WORK ITEM =>
Everything in the listing must be transcribed exactly, from the first line to the last.

DATA =>
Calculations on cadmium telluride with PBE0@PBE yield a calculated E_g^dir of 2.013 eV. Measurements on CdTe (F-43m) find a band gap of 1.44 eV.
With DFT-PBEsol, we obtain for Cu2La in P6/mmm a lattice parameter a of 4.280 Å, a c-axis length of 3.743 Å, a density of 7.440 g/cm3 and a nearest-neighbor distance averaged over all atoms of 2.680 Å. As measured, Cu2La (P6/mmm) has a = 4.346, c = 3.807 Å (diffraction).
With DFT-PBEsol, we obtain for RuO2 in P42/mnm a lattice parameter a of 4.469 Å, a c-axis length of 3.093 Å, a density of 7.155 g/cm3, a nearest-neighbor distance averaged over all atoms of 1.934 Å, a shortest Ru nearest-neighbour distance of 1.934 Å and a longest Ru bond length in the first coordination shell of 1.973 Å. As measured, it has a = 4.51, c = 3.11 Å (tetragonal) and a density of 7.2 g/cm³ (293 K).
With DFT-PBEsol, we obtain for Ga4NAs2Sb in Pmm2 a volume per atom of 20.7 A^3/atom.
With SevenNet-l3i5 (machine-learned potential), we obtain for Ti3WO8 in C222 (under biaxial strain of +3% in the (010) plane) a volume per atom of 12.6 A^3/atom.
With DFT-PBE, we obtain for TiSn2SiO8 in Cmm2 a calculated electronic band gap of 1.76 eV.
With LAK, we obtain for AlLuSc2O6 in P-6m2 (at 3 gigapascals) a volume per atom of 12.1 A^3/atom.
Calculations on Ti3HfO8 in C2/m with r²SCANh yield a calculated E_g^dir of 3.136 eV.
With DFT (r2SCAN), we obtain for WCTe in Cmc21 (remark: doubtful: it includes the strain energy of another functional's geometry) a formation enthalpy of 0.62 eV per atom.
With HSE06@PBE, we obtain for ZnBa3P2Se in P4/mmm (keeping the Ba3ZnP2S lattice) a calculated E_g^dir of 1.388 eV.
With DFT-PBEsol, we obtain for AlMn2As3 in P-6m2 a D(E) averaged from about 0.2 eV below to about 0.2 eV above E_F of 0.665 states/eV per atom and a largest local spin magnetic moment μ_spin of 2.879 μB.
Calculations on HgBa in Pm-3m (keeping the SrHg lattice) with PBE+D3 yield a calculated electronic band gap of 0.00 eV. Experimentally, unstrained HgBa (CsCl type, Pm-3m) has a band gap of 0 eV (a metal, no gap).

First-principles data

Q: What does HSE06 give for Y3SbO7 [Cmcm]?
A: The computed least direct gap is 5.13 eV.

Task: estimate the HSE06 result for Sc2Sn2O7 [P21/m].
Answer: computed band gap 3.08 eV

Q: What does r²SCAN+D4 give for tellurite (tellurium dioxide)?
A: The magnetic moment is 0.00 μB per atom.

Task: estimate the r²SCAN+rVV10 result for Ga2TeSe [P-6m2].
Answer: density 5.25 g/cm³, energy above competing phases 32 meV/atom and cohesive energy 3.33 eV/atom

THE ANSWER =>
Calculations on cadmium telluride with PBE0@PBE yield a calculated E_g^dir of 2.013 eV. Measurements on CdTe (F-43m) find a band gap of 1.44 eV.
With DFT-PBEsol, we obtain for Cu2La in P6/mmm a lattice parameter a of 4.280 Å, a c-axis length of 3.743 Å, a density of 7.440 g/cm3 and a nearest-neighbor distance averaged over all atoms of 2.680 Å. As measured, Cu2La (P6/mmm) has a = 4.346, c = 3.807 Å (diffraction).
With DFT-PBEsol, we obtain for RuO2 in P42/mnm a lattice parameter a of 4.469 Å, a c-axis length of 3.093 Å, a density of 7.155 g/cm3, a nearest-neighbor distance averaged over all atoms of 1.934 Å, a shortest Ru nearest-neighbour distance of 1.934 Å and a longest Ru bond length in the first coordination shell of 1.973 Å. As measured, it has a = 4.51, c = 3.11 Å (tetragonal) and a density of 7.2 g/cm³ (293 K).
With DFT-PBEsol, we obtain for Ga4NAs2Sb in Pmm2 a volume per atom of 20.7 A^3/atom.
With SevenNet-l3i5 (machine-learned potential), we obtain for Ti3WO8 in C222 (under biaxial strain of +3% in the (010) plane) a volume per atom of 12.6 A^3/atom.
With DFT-PBE, we obtain for TiSn2SiO8 in Cmm2 a calculated electronic band gap of 1.76 eV.
With LAK, we obtain for AlLuSc2O6 in P-6m2 (at 3 gigapascals) a volume per atom of 12.1 A^3/atom.
Calculations on Ti3HfO8 in C2/m with r²SCANh yield a calculated E_g^dir of 3.136 eV.
With DFT (r2SCAN), we obtain for WCTe in Cmc21 (remark: doubtful: it includes the strain energy of another functional's geometry) a formation enthalpy of 0.62 eV per atom.
With HSE06@PBE, we obtain for ZnBa3P2Se in P4/mmm (keeping the Ba3ZnP2S lattice) a calculated E_g^dir of 1.388 eV.
With DFT-PBEsol, we obtain for AlMn2As3 in P-6m2 a D(E) averaged from about 0.2 eV below to about 0.2 eV above E_F of 0.665 states/eV per atom and a largest local spin magnetic moment μ_spin of 2.879 μB.
Calculations on HgBa in Pm-3m (keeping the SrHg lattice) with PBE+D3 yield a calculated electronic band gap of 0.00 eV. Experimentally, unstrained HgBa (CsCl type, Pm-3m) has a band gap of 0 eV (a metal, no gap).

First-principles data

Q: What does HSE06 give for Y3SbO7 [Cmcm]?
A: The computed least direct gap is 5.13 eV.

Task: estimate the HSE06 result for Sc2Sn2O7 [P21/m].
Answer: computed band gap 3.08 eV

Q: What does r²SCAN+D4 give for tellurite (tellurium dioxide)?
A: The magnetic moment is 0.00 μB per atom.

Task: estimate the r²SCAN+rVV10 result for Ga2TeSe [P-6m2].
Answer: density 5.25 g/cm³, energy above competing phases 32 meV/atom and cohesive energy 3.33 eV/atom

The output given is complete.